ENOUGH TO MAKE A CAT LAUGH
Communists used to say that the state can be ruled even by a female cook (in Russian fairytales, also by Ivanushka the fool). However, in their states cooks were only employed in kitchens that served government officials. In our realities, there is no minimum education standard for officials. Take the stunning example of the current prime minister who has failed to learn the state language of the country whose government he heads. Moreover, he is incapable of reading a text written for him in Ukrainian. Why? Because he simply does not know the Ukrainian alphabet, and therefore; reads these texts in Russian, producing a horrible mixture which is enough to make a cat laugh. Now, how can this totally illiterate man be in charge of culture and its development? Culture is not something he understands, and so he will do everything to surround himself with people who are like him or a little worse. His level of education cannot even be a topic of serious discussion – it is the butt of numerous jokes. That is the reason why the state and everyone in it are becoming increasingly ignorant.
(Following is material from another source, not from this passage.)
{"on_each_member's_sign": {"agree": 3, "disagree": 0}, "on_each_pair's_order": {"agree": 2, "disagree": 0, "too_close_to_tell": 1}}, "PBEsol against r²SCAN+rVV10": {"on_each_member's_sign": {"agree": 3, "disagree": 0}, "on_each_pair's_order": {"agree": 2, "disagree": 0, "too_close_to_tell": 1}, "mean_difference": 0.02, "mean_absolute_difference_as_percent_of_the_mean_size": 9.1, "mean_absolute_difference_in_changes_between_members_as_percent_of_their_mean_size": 18.2}, "LDA against r²SCAN+rVV10": {"on_each_member's_sign": {"agree": 3, "disagree": 0}, "on_each_pair's_order": {"agree": 2, "disagree": 0, "too_close_to_tell": 1}, "mean_difference": 0.03, "mean_absolute_difference_as_percent_of_the_mean_size": 13.6, "mean_absolute_difference_in_changes_between_members_as_percent_of_their_mean_size": 18.2}, "RPBE against r²SCAN+rVV10": {"on_each_member's_sign": {"agree": 3, "disagree": 0}, "on_each_pair's_order": {"agree": 2, "disagree": 0, "too_close_to_tell": 1}, "mean_difference": 0.01, "mean_absolute_difference_as_percent_of_the_mean_size": 4.5, "mean_absolute_difference_in_changes_between_members_as_percent_of_their_mean_size": 18.2}, "TASK against r²SCAN+rVV10": {"on_each_member's_sign": {"agree": 3, "disagree": 0}, "on_each_pair's_order": {"agree": 2, "disagree": 0, "too_close_to_tell": 1}, "mean_difference": -0.0367, "mean_absolute_difference_as_percent_of_the_mean_size": 16.7, "mean_absolute_difference_in_changes_between_members_as_percent_of_their_mean_size": 9.1}}}, {"quantity": "the top electrode's effective screening length, in Å", "methods_and_checks": ["Each is a shorted, periodic stack of one domain at 0 K, relaxed in r²SCAN+rVV10 in VASP from interfaces that the learned potential PET-MAD proposed. The other methods are single points on that structure. The electrodes are strained onto the film, by amounts and in cells that can differ between members. An alloy is one ordered arrangement. A barrier is the distance from the Fermi level to the film's band edge, extrapolated to its outermost cations along the straight line of the electrostatic potential at its middle's atoms, whose slope is the field. The effective screening length is ε₀ times the barrier's change on switching, over the displacement field's. A cubic electrode on a perovskite keeps one registry, and otherwise each polarity has its own lowest interfaces. A change in their bonding can outweigh the imperfect screening, and reverse the sign. The barriers' changes on switching also miss our mark. So far seven are a mean of 0.6 eV (128%) from measured ones, which is worse than guessing no change. SrRuO₃'s screening length on BaTiO₃ is 2.1 and 3.4 times two measured ones. An electrode twice as thick moved two stacks' changes by 0.05 eV (14 and 21%). Faces of nearly the same energy can have very different barriers, and the search can miss a lower one. In 19 cases that were searched again, 17 ended within 0.04 J/m² and about 0.2 eV (11%) in their barriers. Two, on NbN and TaC, differed by 0.5 and 0.9 J/m², the first with a barrier 0.8 eV (24%) away. Between HfO₂, Hf₀.₅Zr₀.₅O₂ and ZrO₂ on one electrode, beyond the usual shift between those films, a fifth of the barriers differed by over 0.25 eV (13% of their mean), and the worst by 2 eV, which can reverse the change on switching. So such a difference may come from the face that was found, and not from the film or electrode."], "members": [{"member": "HfO₂", "note": "Its cell has 79 Å², with an electrode strained by up to 2%. It has doubts on its thinness.", "r²SCAN+rVV10": -0.019}, {"member": "Hf₀.₅Zr₀.₅O₂", "note": "Its cell has 79 Å², with an electrode strained by up to 2%. It has doubts on its thinness.", "r²SCAN+rVV10": -0.018}, {"member": "ZrO₂", "note": "Its cell has 80 Å², with an electrode strained by up to 3%. It has doubts on its thinness.", "r²SCAN+rVV10": -0.012}]}, {"quantity": "the field along the polarisation, in MV/cm", "methods_and_checks": ["Each is a shorted, periodic stack of one domain at 0 K, relaxed in r²SCAN+rVV10 in VASP from interfaces that the learned potential PET-MAD proposed. The other methods are single points on that structure. The electrodes are strained onto the film, by amounts and in cells that can differ between members. An alloy is one ordered arrangement. A barrier is the distance from the Fermi level to the film's band edge, extrapolated to its outermost cations along the straight line of the electrostatic potential at its middle's atoms, whose slope is the field. A cubic electrode on a perovskite keeps one registry, and otherwise each polarity has its own lowest interfaces. A change in their bonding can outweigh the imperfect screening, and reverse the sign. The barriers' changes on switching also miss our mark. So far seven are a mean of 0.6 eV (128%) from measured ones, which is worse than guessing no change. SrRuO₃'s screening length on BaTiO₃ is 2.1 and 3.4 times two measured ones. An electrode twice as thick moved two stacks' changes by 0.05 eV (14 and 21%). Faces of nearly the same energy can have very different barriers, and the search can miss a lower one. In 19 cases that were searched again, 17 ended within 0.04 J/m² and about 0.2 eV (11%) in their barriers. Two, on NbN and TaC, differed by 0.5 and 0.9 J/m², the first with a barrier 0.8 eV (24%) away. Between HfO₂, Hf₀.₅Zr₀.₅O₂ and ZrO₂ on one electrode, beyond the usual shift between those films, a fifth of the barriers differed by over 0.25 eV (13% of their mean), and the worst by 2 eV, which can reverse the change on switching. So such a difference may come from the face that was found, and not from the film or electrode."], "members": [{"member": "HfO₂", "note": "Its cell has 79 Å², with an electrode strained by up to 2%. It has doubts on its thinness.", "r²SCAN+rVV10": 2.08, "PBEsol": 1.9, "LDA": 1.86, "RPBE": 1.97, "TASK": 2.34}, {"member": "Hf₀.₅Zr₀.₅O₂", "note": "Its cell has 79 Å², with an electrode strained by up to 2%. It has doubts on its thinness.", "r²SCAN+rVV10": 1.97, "PBEsol": 1.76, "LDA": 1.7, "RPBE": 1.85, "TASK": 2.27}, {"member": "ZrO₂", "note": "Its cell has 80 Å², with an electrode strained by up to 3%. It has doubts on its thinness.", "r²SCAN+rVV10": 1.22, "PBEsol": 1.08, "LDA": 1.0, "RPBE": 1.22, "TASK": 1.48}], "agreement": {"margin": 0.3, "all methods": {"on_each_member's_sign": {"agree": 3, "disagree": 0}, "on_each_pair's_order": {"agree": 2, "disagree": 0, "too_close_to_tell": 1}}, "PBEsol against r²SCAN+rVV10": {"on_each_member's_sign": {"agree": 3, "disagree": 0}, "on_each_pair's_order": {"agree": 2, "disagree": 0, "too_close_to_tell": 1}, "mean_difference": -0.177, "mean_absolute_difference_as_percent_of_the_mean_size": 10.1, "mean_absolute_difference_in_changes_between_members_as_percent_of_their_mean_size": 8.1}, "LDA against r²SCAN+rVV10": {"on_each_member's_sign": {"agree": 3, "disagree": 0}, "on_each_pair's_order": {"agree": 2, "disagree": 0, "too_close_to_tell": 1}, "mean_difference": -0.237, "mean_absolute_difference_as_percent_of_the_mean_size": 13.5, "mean_absolute_difference_in_changes_between_members_as_percent_of_their_mean_size": 5.8}, "RPBE against r²SCAN+rVV10": {"on_each_member's_sign": {"agree": 3, "disagree": 0}, "on_each_pair's_order": {"agree": 2, "disagree": 0, "too_close_to_tell": 1}, "mean_difference": -0.0767, "mean_absolute_difference_as_percent_of_the_mean_size": 4.4, "mean_absolute_difference_in_changes_between_members_as_percent_of_their_mean_size": 14.0}, "TASK against r²SCAN+rVV10": {"on_each_member's_sign": {"agree": 3, "disagree": 0}, "on_each_pair's_order": {"agree": 2, "disagree": 0, "too_close_to_tell": 1}, "mean_difference": 0.273, "mean_absolute_difference_as_percent_of_the_mean_size": 15.6, "mean_absolute_difference_in_changes_between_members_as_percent_of_their_mean_size": 4.7}}}]}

In these circumstances, culture can only be promoted by our own efforts, while cultural activities are not even viewed as work by the state.
The state has to take utmost care to educate people and plant the national idea in their consciousness so that citizens can become co-creators of their country. To this end, I believe it is necessary to revive book distributing centers that would fill all libraries, big and small, with Ukrainian books. I have received numerous letters from villages and towns in which people complain about a spiritual void: recently published literature and the press simply do not reach them, so they have to be content with the vomit our un-Ukrainian television feeds them. Book distributing centers would be a real support for Ukraine’s book publishing industry, and the print runs of our books would be at least 10 times higher than the current 500–2,000 copies.
A state that cares about its authority has to be interested in popularizing its literature and art in the world, participate in cultural international events, promote its works and secure international publicity for them. For example, I know that France is partly financing translations of French authors in Ukraine. Poland is doing the same. Some small countries hold promotion events across the world, advertise, translate their books into widely spoken languages, etc. They want the world to know them as cultured states, so they publish their best literary works in foreign languages and sell them abroad.
I would love to see all of that in Ukraine. Unfortunately, as long as persecutors of Ukrainian culture are appointed ministers, it is in vain to hope for something good. “There is less of Ukraine with each passing day,” wrote with sadness Yuriy Mushketyk, one of the oldest Ukrainian writers.